**DOCUMENT EXCERPT:**
*** Block opens ***

21

Below is the test program, including a Chinese character:

# -*- coding: utf-8 -*-
import json

j = {"d":"中", "e":"a"}
json = json.dumps(j, encoding="utf-8")

print json

Below is the result, look the json.dumps convert the utf-8 to the original numbers!

{"e": "a", "d": "\u4e2d"}

Why this is broken? Or anything I am wrong?

Bin Chen
  • 61,507
  • 53
  • 142
  • 183
  • 8
    first of all : __don't name your var json__ you will not be able to access json lib anymore after that , second of all nothing is broken, beside the default json encoding is utf-8 so you don't have to add it in dumps() args . – mouad Nov 15 '10 at 12:09
  • if I can accept it to turn binary utf-8 data into "\u4e2d", how can I convert it back to binary utf-8 in the javascript, which is the client receiving this data? – Bin Chen Nov 15 '10 at 12:12
  • have you try it ?, i mean send it like that to the browser i think if you're using a sophisticate javascript lib it will know what to do with it. – mouad Nov 15 '10 at 12:24
  • See [my answer to How do I write JSON data to a file in Python?](http://stackoverflow.com/a/37795053/562769) – Martin Thoma Feb 10 '17 at 11:54

3 Answers3

61

Looks like valid JSON to me. If you want json to output a string that has non-ASCII characters in it then you need to pass ensure_ascii=False and then encode manually afterward.

Ignacio Vazquez-Abrams
  • 776,304
  • 153
  • 1,341
  • 1,358
29

You should read json.org. The complete JSON specification is in the white box on the right.

*** Block closes ***

**PROBLEM TO SOLVE:** List the date and time stamps of all the comments in the thread about json.dumps and a Chinese character, in order, and put the commenter's name beside each one.

**INFORMATION SUPPLIED:**
*** Block opens ***

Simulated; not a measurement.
{"formula": "CuBO2", "space_group": "I-42d", "property": "point defect", "of": {"defect": "Cl on O's site"}, "method": {"name": "r²SCAN supercell at one k-point, searched from several starting structures in PBEsol, corrected for its size, and set against HSE06's band edges", "program": "VASP 6.6.1, with our DFT code for the band edges and the permittivity, and pydefect 0.10.1 for the correction"}, "notes": ["Charges from +1 to −1 were calculated, in a supercell of 104 atoms whose images lie 9.7 Å apart. There, at one mean-value k-point, away from Γ, VASP relaxed eleven defect structures with PBEsol, and then, with r²SCAN, the best at each charge that the defect held. A relaxation stops, often at its first step in the second functional, once it is predicted to gain under 4 meV more in the first or 8 meV in the second, and that gain is counted. One that runs out of steps may have up to 50 meV left. The size correction (after Kumagai and Oba) uses a static permittivity of 9.9 to 11.2 by axis.", "The remaining notes are on the crystal's structure and ground state.", "r²SCAN binds monovalent Cu in oxides too weakly against divalent Cu and the metal, by about 0.1 eV for each Cu atom in our test against measurement. So it makes Cu₂O unstable against CuO and Cu, though the real one is stable.", "r²SCAN puts Cu's and Ag's filled d levels too high, so such a compound's gap is typically 0.8 to 1.5 eV too narrow, and can close."], "caution": "Some of these results are doubtful; see the notes after them.", "values": {"host_band_gap_eV": 2.9, "stable_charges": [1, 0], "transition_levels": [{"charges": "+1/0", "above_valence_band_eV": 2.84, "below_conduction_band_eV": 0.07, "kind": "shallow donor"}], "formation_energy_with_fermi_level_at_valence_band_top_eV": {"+1": 2.18, "0": 5.02}, "formation_energy_with_fermi_level_in_mid_gap_eV": 3.63, "growth_for_these_energies": {"favours_the_defect": "most", "chemical_potentials_from_elements_at_0_K_eV": {"Cl": -1.21, "O": -1.86}, "in_equilibrium_with": ["the phases into which the crystal would decompose, in its place", "elemental Cu", "solid CuB₂O₄ from the Materials Project", "solid Cu₃B₇O₁₃Cl (structure by analogy)"]}}, "structure": {"cell": {"a": 4.326, "c": 6.856}, "sites": [["Cu", "4a", 0, 0, 0], ["B", "4b", 0, 0, 0.5], ["O", "8d", 0.3694, 0.25, 0.125]], "relaxed_in": "r²SCAN", "starting_structure": "a guess, made by putting other elements into a known structure and scaling its cell"}, "ground_state": {"method": "r²SCAN", "program": "our DFT code", "energy_above_hull_meV_per_atom": 232, "magnetic_order": "none"}, "notes_on_the_results": {"notes": ["Aligned by the mean electrostatic potential, HSE06's valence-band top lies 1.43 eV below r²SCAN's, and its conduction-band bottom 0.35 eV above r²SCAN's, whose gap is 1.12 eV with the supercell's settings. Unless it is said below, a deep level stays put while those edges move, so its depth changes by that edge's shift.", "The level (+1/0) is shallow: no deeper state of its electron was found by a search that began in PBEsol, and a hydrogen-like model with a calculated band mass of 0.53 free-electron masses binds it by roughly 0.068 eV. No negative state was found to be stable in the gap (though the crossing (+1/−1) lies only 0.14 eV inside the conduction band).", "At a charge of +1, it has 2 B at 2.05 Å and 4 Cu at 2.19 to 2.89 Å, where O had 2 B at 1.49 Å and 4 Cu at 2.11 to 2.85 Å, and lies 0.3 Å off the site.", "At a charge of −1 it or the atoms near it can rearrange, but the best such structure that was found misses being stable by 0.35 eV where it comes nearest: it has 1 B at 1.83 Å and 3 Cu at 2.15 to 2.69 Å, where O had 2 B at 1.49 Å and 3 Cu at 2.11 to 2.85 Å (of which 1 B is now 2.70 Å away), and lies 0.3 Å off the site, and one B atom has moved 1.0 Å away from the defect's site.", "These energies put the crystal 232 meV per atom above its competing phases of other formulas, so it is taken as level with them, which narrows the chemical potentials' range or fixes them.", "At a charge of −1 the extra electrons spread widely from each of the search's usual starting structures that settled in PBEsol, whose conduction band lies too low. So three distorted starting structures were relaxed again at a k-point where that band lies 0.92 eV higher. None gave a settled structure with those electrons localised in the gap. A DX centre isn't ruled out.", "These numbers aren't settled, and are only for information. With the Fermi level at the valence-band top, the formation energy came out at 8.28 eV at a charge of −1.", "Cl₂ and O₂ are taken as no richer than at 1000 K and 1 bar, and all else is at 0 K. No growth is in equilibrium with so unstable a crystal. Its own atoms' chemical potentials are on average 0.23 eV higher than those that are used, and one element's may be many times that, which would shift the formation energies, but not the levels. The supercell's shape and volume were held, and the strain around this Cl reaches its images, so the formation energies may be too high or too low.", "Only the nearest neighbours are listed, so longer bonds may be left out. HSE06 often makes so wide a gap too narrow, by a few tenths of an eV or, in the widest, by over 2 eV, so levels may lie further from one edge or both than is given, and one just inside the true gap may be missed. The edges' error also passes into the formation energies of charged states, and of those with a shallow or localised carrier."], "on_the_method": {"known_error": "Twenty donors' levels were 0.15 eV from measured ones on average, but the seven deeper than 0.1 eV were 0.4 off and the worst 1.4; formation energies were 0.5 eV off for Schottky and Frenkel pairs, nearly all in halides, and a like calculation of neutral oxygen vacancies was 0.8 eV off."}}, "run_times": {"this_property": ["Our DFT code, r²SCAN single point (8 atoms, 128 k-points): 5 s on 4 vCPUs (AMD EPYC).", "Our DFT code, HSE06 single point with band energies (8 atoms, 245 k-points, bands at 1 k-point): 13 min on 16 vCPUs (AMD EPYC).", "Our DFT code, r²SCAN single point with band energies (8 atoms, 7×7×7 k-mesh, bands at 4 k-points): 8 s on 4 vCPUs (AMD EPYC).", "Our DFT code, r²SCAN DFPT Γ-point phonons, permittivity and Born charges with their ground state (8 atoms, 7×7×7 k-mesh, further k-points of its own for the field's response): 22 s on 16 vCPUs (AMD EPYC).", "pydefect, finite-size charge corrections, 10 runs: 1 to 3 s each on 4 vCPUs, summing to 20 s.", "Its runs, timed or not, include those on the perfect crystal, and any on an element, but not those behind its hull of competing phases."]}}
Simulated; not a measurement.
{"formula": "Ba4AgSn", "space_group": "C2/c", "property": "relaxed structure and formation energy", "method": {"name": "r²SCAN", "program": "dft", "known_error": "On alloys and other crystals with few anions or none in our tests, it missed measured formation enthalpies by 0.05 eV per atom and volumes by 1.5% on average. Its competing phases and elements may have used any of our builds. Put on one zero, their energies agreed within 0.13 meV per atom in nine of ten, but about one magnetic run in fifty ended in another state."}, "notes": ["A learned potential took the relaxation's first steps, and DFT finished it. No distortion of lower symmetry was looked for, except any that an order of spins or orbitals brings, so the crystal may be unstable against one.", "The values with spin–orbit coupling rest on a further run, with no atom moved and the spins started along c. All the others leave it out.", "The hull is built from a list of measured and predicted phases of these elements, in the same method. Most of those were relaxed by a learned potential and then loosely by DFT, which in a few left the potential's cell as it was.", "In our tests the cohesive energies of 22 transition metals missed by 0.4 eV per atom on average, and a compound carries its elements' errors in proportion.", "The states at the Fermi level are averaged over about 0.1 eV.", "A label such as Ba1 counts that element's sites, in the structure's order.", "The formation energy is relative to bcc Ba, fcc Ag and grey Sn.", "Our list of phases has no other structure of this formula, so none was compared.", "r²SCAN puts grey tin, the reference for Sn, about 0.1 eV per atom too far below white tin, the metal (against the real difference in Mehl et al., arXiv:2010.07168). So a metal's formation energy can be about 0.1 eV too high for each Sn atom, as our fit to measured intermetallics also finds, with a wide scatter. That changes its energy above the hull only where elemental Sn is a competing phase.", "r²SCAN can give a metal moments that are too large, or that the real one lacks, and can choose the wrong order."], "values": {"formation_energy_eV_per_atom": -0.398, "energy_above_hull_meV_per_atom": 75, "cohesive_energy_eV_per_atom": 2.78, "band_gap_eV": 0.0, "states_at_fermi_level_per_eV_per_atom": 0.76, "unenhanced_sommerfeld_coefficient_mJ_per_K2_per_mol_of_atoms": 1.8, "density_g_per_cm3": 4.59, "volume_Å3_per_atom": 46.82, "magnetic_order": "ferromagnetic", "kind_of_order_is_decided_in_this_method": true, "net_moment_μB_per_formula_unit": 0.25, "formation_energy_with_spin_orbit_eV_per_atom": -0.399, "band_gap_with_spin_orbit_eV": 0.0, "states_at_fermi_level_with_spin_orbit_per_eV_per_atom": 0.76, "dimensions_of_bonding": 3, "is_polar": false, "nearest_neighbours_Å": {"Ba–Ag": 3.35, "Ba–Sn": 3.61}, "neighbours": {"Ba1": "2 Sn at 3.61 and 3.66 Å, 2 Ag at 3.71 and 3.78 Å and 10 Ba at 4.09 to 4.91 Å", "Ba2": "2 Ag at 3.35 and 3.47 Å, 2 Sn at 3.61 and 3.63 Å and 7 Ba at 4.09 to 4.36 Å", "Ag": "8 Ba at 3.35 to 3.78 Å", "Sn": "8 Ba (4 at 3.61, 2 at 3.63 and 2 at 3.66 Å)"}, "lowest_mixture_of_other_formulas": [{"formula": "Ba2Sn", "space_group": "Pnma", "share_of_atoms": 0.5, "formation_energy_eV_per_atom": -0.769, "structure_is_from": "the Materials Project"}, {"formula": "BaAg", "space_group": "Pnma", "share_of_atoms": 0.333, "formation_energy_eV_per_atom": -0.267, "structure_is_from": "the Materials Project"}, {"formula": "Ba", "share_of_atoms": 0.167}], "energy_above_that_mixture_meV_per_atom": 75}, "structure": {"cell": {"a": 10.967, "b": 15.88, "c": 8.027, "beta": 126.5}, "sites": [["Ba", "8f", 0.1261, 0.1864, 0.0967], ["Ba", "8f", 0.2032, 0.4467, 0.2724], ["Ag", "4e", 0, 0.999, 0.25], ["Sn", "4e", 0, 0.6322, 0.25]], "relaxed_in": "r²SCAN", "before_relaxation": {"source": "a calculated one from the Alexandria database", "space_group": "C2/c", "cell": {"a": 11.028, "b": 15.782, "c": 8.012, "beta": 125.91}, "sites": [["Ba", "8f", 0.1266, 0.1854, 0.0995], ["Ba", "8f", 0.1974, 0.4448, 0.2687], ["Ag", "4e", 0, 0.9986, 0.25], ["Sn", "4e", 0, 0.6343, 0.25]]}}, "run_times": {"relaxation_and_ground_state": ["The learned potential PET-MAD, first guess at the structure, which DFT may not use (12 atoms): 9 s on 4 vCPUs (Intel Xeon).", "r²SCAN single point, 2 runs (12 atoms): 11 s (60 k-points, light settings) and 33 s (3×3×3 k-mesh, spin-polarised) on 4 vCPUs (AMD EPYC).", "r²SCAN single point, 8 runs (12 atoms, 60 k-points, spin-polarised, light settings): 19 to 99 s each on 16 vCPUs (Intel Xeon), summing to 7.3 min.", "r²SCAN relaxation, 4 runs (12 atoms): from 18 s (75 k-points, 5 steps) to 1.9 min (175 k-points, spin-polarised, 5 steps) on 16 vCPUs, summing to 3.9 min.", "r²SCAN single point with band energies (12 atoms, 175 k-points, bands at 125 k-points, spin-polarised): 1.9 min on 16 vCPUs (Intel Xeon).", "r²SCAN single point with density of states (12 atoms, 36 k-points, 288-point k-mesh for the density of states, spin-polarised): 56 s on 16 vCPUs (AMD EPYC).", "r²SCAN+SOC single point with density of states (12 atoms, 36 k-points, 288-point k-mesh for the density of states): 3.8 min on 16 vCPUs (Intel Xeon).", "Together these used 4.8 vCPU-hours."]}}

*** Block closes ***

**THE COMPLETED TASK:**
- Nov 15 '10 at 12:09 – mouad
- Nov 15 '10 at 12:12 – Bin Chen
- Nov 15 '10 at 12:24 – mouad
- Feb 10 '17 at 11:54 – Martin Thoma